Random information on the term “IDOL”:

In the practice of religion, a cult image is a human-made object that is venerated or worshipped for the deity, spirit or daemon that it embodies or represents. In several traditions, including the ancient religions of Egypt, Greece and Rome, and modern Hinduism, cult images in a temple may undergo a daily routine of being washed, dressed, and having food left for them. Processions outside the temple on special feast days are often a feature. Religious images cover a wider range of all types of images made with a religious purpose, subject, or connection. In many contexts “cult image” specifically means the most important image in a temple, kept in an inner space, as opposed to what may be many other images decorating the temple.

The term idol is often synonymous with cult image. In cultures where idolatry is not viewed negatively, the word idol is not generally seen as pejorative, such as in Indian English.

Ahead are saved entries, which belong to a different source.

Estimates, from a fitted model

For each compound: ML-estimated thermal conductivity [W m⁻¹ K⁻¹]; ML-estimated atomic volume [Å³/atom]; ML-estimated formation enthalpy [eV per atom]; ML-estimated θ_D [K]; ML-estimated modulus of rigidity [gigapascals]
Cu3NbS3.5Se0.5 [P-43m] = 2.94 20.4 -0.70 288 26.6
Na2CeTeO6 = 2.76 13.38 -2.28 421 46.8
Cs5Te3 = 0.66 49.0 -1.17 105 6.2
HfZrSiO6 = 5.8 11.22 -3.62 562 96
Ba9La2Ga4N12 = 1.15 19.87 -0.90 272 33.1
LiY0.29Lu0.71F4 = 3.86 11.69 -4.03 373 35.7
Ca6Ni16P7 = 13.4 14.02 -0.81 383 65
RbCa3Y6TaS15 = 1.47 24.0 -2.20 292 29.1
Dy5.2IrCd7.8 = 12.2 23.9 -0.44 209 31.2
Li3RhSeF4 = 1.89 12.27 -2.23 349 26.1
YNaS2O8 = 2.77 12.62 -2.32 419 29.1
NdTlSe2 = 1.07 30.0 -1.52 178 21.8
H10AuC6Br = 1.84 10.98 0.01 194 4.87
Sr4Bi6S13 = 0.86 25.9 -1.03 217 24.6
RhSbHf = 9.6 20.0 -1.03 297 69
Sr0.98Mg0.02CO3 [R-3c] = 1.35 12.89 -2.56 409 30.3
K2YLuF8 = 2.74 15.14 -4.02 328 26.6
La6S10O39 = 2.51 13.85 -2.36 356 24.8
TaAlCd2As2O11 = 1.91 13.32 -2.09 377 41.4
ErBiO3 = 1.51 14.99 -2.56 287 46.0
YMg2Zn4Te9B = 1.21 28.3 -0.69 197 18.7
HgI0.06Cl0.94 = 0.459 27.9 -0.66 116 7.6
MgGeAs2 = 8.4 24.3 -0.34 296 27.4
NbCu3Se0.09S3.91 = 3.77 20.4 -0.71 289 25.3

At the ML-r2SCAN+rVV10 with HSE06 band edges level, a V (110)/thortveitite-type Y₂Si₂O₇ (111) stack shows a φ_Bn of 1.81 eV.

# Approximate values from a learned model (not calculations)

ML-r2SCAN+rVV10 run on amorphous La87Ni13 oxide (remark: a learned potential made the glass) finished: Young's modulus E = 77 GPa
ML-r2SCAN run on Ag2HgSiTe4 (Pmn21), (230) surface, from the bulk band edges finished: VBM depth below vacuum = 5.0 eV
ML-r2SCAN+rVV10 run on amorphous indium-germanium-antimony (9 at.% In, 26 at.% Ge and 65 at.% Sb) (remark: a learned potential made the glass) finished: mass density (ρ) = 6.0 g/cc
ML-r2SCAN run on TaNiScIr (Pmmm), neutral Ir monovacancy (VIr), iridium chemical potential at its upper limit finished: formation enthalpy = 2.9 eV
ML-HSE06 run on amorphous Ge29Si13Se40Ga18 (remark: a learned potential made the glass) finished: estimated band gap excluding tail states = 1.9 eV
ML-r2SCAN run on Sr2CaAlS4F (P4/mbm), (101) surface finished: specific surface energy = 0.6 J m⁻²
ML-r2SCAN run on amorphous Si32.4Ti3.3Sc1.1O43.6N19.6 (remark: a learned potential made the glass) finished: formation energy per atom = -2.3 eV per atom
ML-r2SCAN+rVV10 with HSE06 band edges run on CdCl2(0001) [R-3m] with a Ba3TiS5(001) [I4/mcm] overlayer finished: valence band offset ΔEv (positive if lower in CdCl2) = 4.0 eV
ML-r2SCAN+rVV10 run on CuZn(110) on Ti-ended Ti3SiC2(0001) (312 MAX structure) (remark: this method failed a lab check) finished: interfacial cleavage energy = 4.0 J m⁻²
ML-r2SCAN run on RuRhGa2 (P4/mmm), (110) face finished: work function φ = 4.8 eV
ML-r2SCAN+rVV10 run on Ba3Al2As4 (C2/c), (001) face finished: VBM depth below vacuum = 3.8 eV
ML-r2SCAN+rVV10 run on Ag(111)/ReO3(110) (rhenium trioxide type) interface (remark: this method failed a lab check) finished: interfacial cleavage energy = 0.7 J m⁻²
ML-r2SCAN run on La8In4Ge9Pt3Rh4 (Cccm) finished: estimated energy band gap = 0.0 eV
ML-r2SCAN run on body-centered cubic aluminum, isolated Ba solute atom finished: heat of solution with respect to the pure elemental solute = 3.1 eV
ML-r2SCAN run on ScCo4SnPd8 (C2/m) finished: electrical resistivity at 300 K = 16 μΩ cm
ML-r2SCAN+rVV10 run on amorphous Hf50Ta36Al10Zr4 oxide (remark: a learned potential made the glass) finished: mass density (ρ) = 8.2 g/cc
ML-r2SCAN run on Ba3Sr9Ga3FeO8 (Pnma) finished: shear modulus μ = 33 GPa
ML-r2SCAN+rVV10 run on amorphous Si48P28Na17Ba7 oxide (remark: a learned potential made the glass) finished: mass density (ρ) = 2.6 g/cc
ML-r2SCAN run on amorphous Al27.7Si7.2Ti3O62 (remark: a learned potential made the glass) finished: estimated energy gap including band tails = 3.2 eV
ML-r2SCAN with hybrid band edges run on amorphous Zr0.6Er0.4O1.8 on monolayer MoS2 (remark: a learned potential made the glass; this method failed a lab check; 4f levels left out) finished: conduction band offset (barrier for electrons) = 2.7 eV
ML-r2SCAN+rVV10 with HSE06 band edges run on LiAlSi(100) [F-43m] with a Ho2O3(110) [Ia-3] overlayer (remark: 4f levels left out) finished: valence band offset ΔEv (positive if lower in LiAlSi) = -4.2 eV
ML-r2SCAN with HSE06 band edges run on TiS on Si(111), with segregated Zn (remark: this method failed a lab check) finished: φBn = 0.4 eV
ML-r2SCAN+rVV10 run on amorphous SiB0.759C1.345N0.345 (2.850 g/cm3) (remark: a learned potential made the glass) finished: formation energy per atom = 0.0 eV per atom
ML-r2SCAN+rVV10 run on P (phosphorus) (P63/mmc), isolated Ca solute atom finished: heat of solution with respect to the pure elemental solute = -0.7 eV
Crystal	Space group	Functional	Chlorine adsorption energy calculated with the RPBE functional [eV]
Zr4C2Te (02-21)	#166	ML-RPBE	-2.69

Estimates, from a fitted model

# ML-estimated melting point [K]
TeSbCl | 670
Fe2NdGe16 | 930
CrSbPt | 1400
GdSi2 | 1800
Ni2FeIn | 1300
Co3Ga | 1400
Cl4SeO | 260
ZnAg2Te4Si | 1000
Tl2SnP2S6 | 820
GdNaCl4 | 870
LuFeH3C5O4 | 920
Fe0.86Cu0.14 | 1500
Ni2Nb | 1700
AsBr3O | 330
CoBr3 | 500
EuBr3 | 880
ScAg2I5 | 800
Bi6O25Ti8 | 1500
BiSb0.12B0.03 | 530
Ca0.95Sr0.05F2 | 1600
SnRb3Br5 | 750
Cr2N3 | 1800
BiEr2 | 2000
Mo7Cu6K6O30 | 1100
PrRb3Br6 | 970
CrC3O3 | 970
Cs3Zn2H12C5N13 | 690
EuK3Br6 | 910
MgCaF4 | 1300
ZrSiGe | 1800
Ni2Ti | 1500
Cu8Gd3Ca4 | 940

Output of a DFT surrogate for real and hypothetical materials (not first-principles results):

1. MgCrV2N4 [Cmcm]: ML-HSE06 estimated bandgap 0.00 eV
2. monolayer WSe2 on PtTe: ML-r2SCAN+rVV10 with HSE06 band edges (remark: this method failed a lab check) n-type Schottky barrier 1.25 eV
3. Ga4SbAs3 [P-43m], Mo substituting for As (MoAs), in the growth that favours it most: ML-r2SCAN+rVV10 with HSE06 band edges (remark: further charges may be stable) formation energy (EF = Eg/2) 2.84 eV
4. Zr6Ga5Al [Cmmm]: ML-r2SCAN bulk modulus B0 115 GPa
5. melt-quenched amorphous 87.2SiO2·6.4Al2O3·6.4TiO2: an ML model of a learned potential mass density ρm 2.22 g/cm3
6. Re(0001) coating on Al-terminated 211 MAX-type Ti2AlN(0001): ML-r2SCAN+rVV10 (remark: this method failed a lab check) work of separation W_sep 4.34 J/m²
7. Cu3Au(111) on ZrO2(210) (polar orthorhombic hafnia structure): ML-r2SCAN+rVV10 with HSE06 band edges n-type Schottky barrier 2.23 eV
8. calcium diazenide (CaN2) [I4/mmm]: ML-r2SCAN estimated bandgap 0.00 eV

{"compound": "In3Sn8Bi4Pd3", "space_group": "R3", "method": "ML-r2SCAN+rVV10", "elastic stiffness constant C13 [GPa]": 48}
{"compound": "monoclinic AgUS₃", "space_group": "C2/m, #12", "system": "missing Ag atom", "method": "ML-r2SCAN with HSE06 band edges", "remark": "further charges may be stable", "E_CBM - E(−1/0) [eV]": 1.42}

Neural-network predictions for possibly hypothetical materials (not simulated directly)

Task: estimate the ML-HSE06 result for NaSCN [Pnma].
Answer: below-gap reflectance 0.0583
amorphous Lu₀.₉₂Mg₀.₀₅B₀.₀₃O₀.₂₈N₀.₇₉₇ was studied in ML-r2SCAN+rVV10 (remark: a learned potential made the glass), where its density equals 9.5 g/cm³. Within ML-r2SCAN, amorphous Si₀.₆₃Sc₀.₁₈Al₀.₁₉O₁.₂₁N₀.₄₀₃ (remark: a learned potential made the glass) is found to have a formation energy of -2.6 eV/atom. Lanthanum incorporated on the yttrium sublattice in tetragonal Y₄Si₂O₇S₃ in I4₁/amd, No. 141 (in the growth limit that most favours this defect) was studied in ML-r2SCAN with HSE06 band edges (remark: further charges may be stable), where its formation energy with Fermi level in mid gap equals 0.2 eV. Within ML-r2SCAN, Cu2Ga2Te3S in C2 is found to have a static dielectric constant of 13. Within ML-PBEsol, the (100) surface of NaCuGe3Se3 in P42/mnm is found to have a work function of 4.4 eV. A sulfur monovacancy in monoclinic Na₂CuSbS₃ in P2₁/c, No. 14 (in the growth limit that most favours this defect) was studied in ML-r2SCAN with HSE06 band edges (remark: further charges may be stable), where its formation energy with Fermi level in mid gap equals 1.4 eV. Within ML-r2SCAN+rVV10, Os(0001) bonded to V-terminated V₃Si(111) (A15 structure) (remark: this method failed a lab check) is found to have a work of separation of 5.1 J/m². orthorhombic InZrSbO₆ in C222₁, No. 20 was studied in ML-HSE06+D3, where its predicted band gap equals 4.0 eV. Within ML-r2SCAN, the (112̄2) surface plane of hexagonal TiNb₆V₂Co₉ in P6₃/mmc, No. 194 is found to have a work function of 4.2 eV. Within ML-r2SCAN, amorphous Fe72Ni15B13 (remark: a learned potential made the glass) is found to have a density of 7.6 g/cm³. monoclinic NiSi(PF₄)₂ in P2₁/m, No. 11 was studied in ML-r2SCAN+U, where its electron effective mass equals 12 m_e. Within ML-r2SCAN, Si3Te5Se in P21/c (temperature: 300) is found to have a mean lattice thermal conductivity with one isotope of each element at 300 K by the Boltzmann equation in r2SCAN of 0.7 W/(m K). Within ML-r2SCAN, trigonal Ba₃Bi₂W₂O₁₂ in P3̄c1, No. 165 is found to have a hole mass of 0.7 m_e. Within an ML model of a learned potential, amorphous GeO₁.₂₆₃N₀.₄₉₁ is found to have a density of 3.7 g/cm³. NaTa0.5Sb0.5O3/BiAl0.75Sc0.25O3 on SrTiO3(001) was studied in an ML model of a dielectric-dependent hybrid with spin–orbit coupling (remark: this method failed a lab check), where its hole barrier from the first layer into the second equals -1.3 eV. Within ML-BEEF-vdW, on RPBE's structures, the (010) surface plane of orthorhombic ScGe in Cmmm, No. 65 is found to have an adsorption energy of O by BEEF-vdW of -1.3 eV.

The use of images in the Ancient Near East seems typically to have been similar to that of the ancient Egyptian religion, about which we are the best-informed. Temples housed a cult image, and there were large numbers of other images. The ancient Hebrew religion was or became an exception, rejecting cult images despite developing monotheism; the connection between this and the Atenism that Akhenaten tried to impose on Egypt has been much discussed. In the art of Amarna Aten is represented only as the sun-disk, with rays emanating from it, sometimes ending in hands.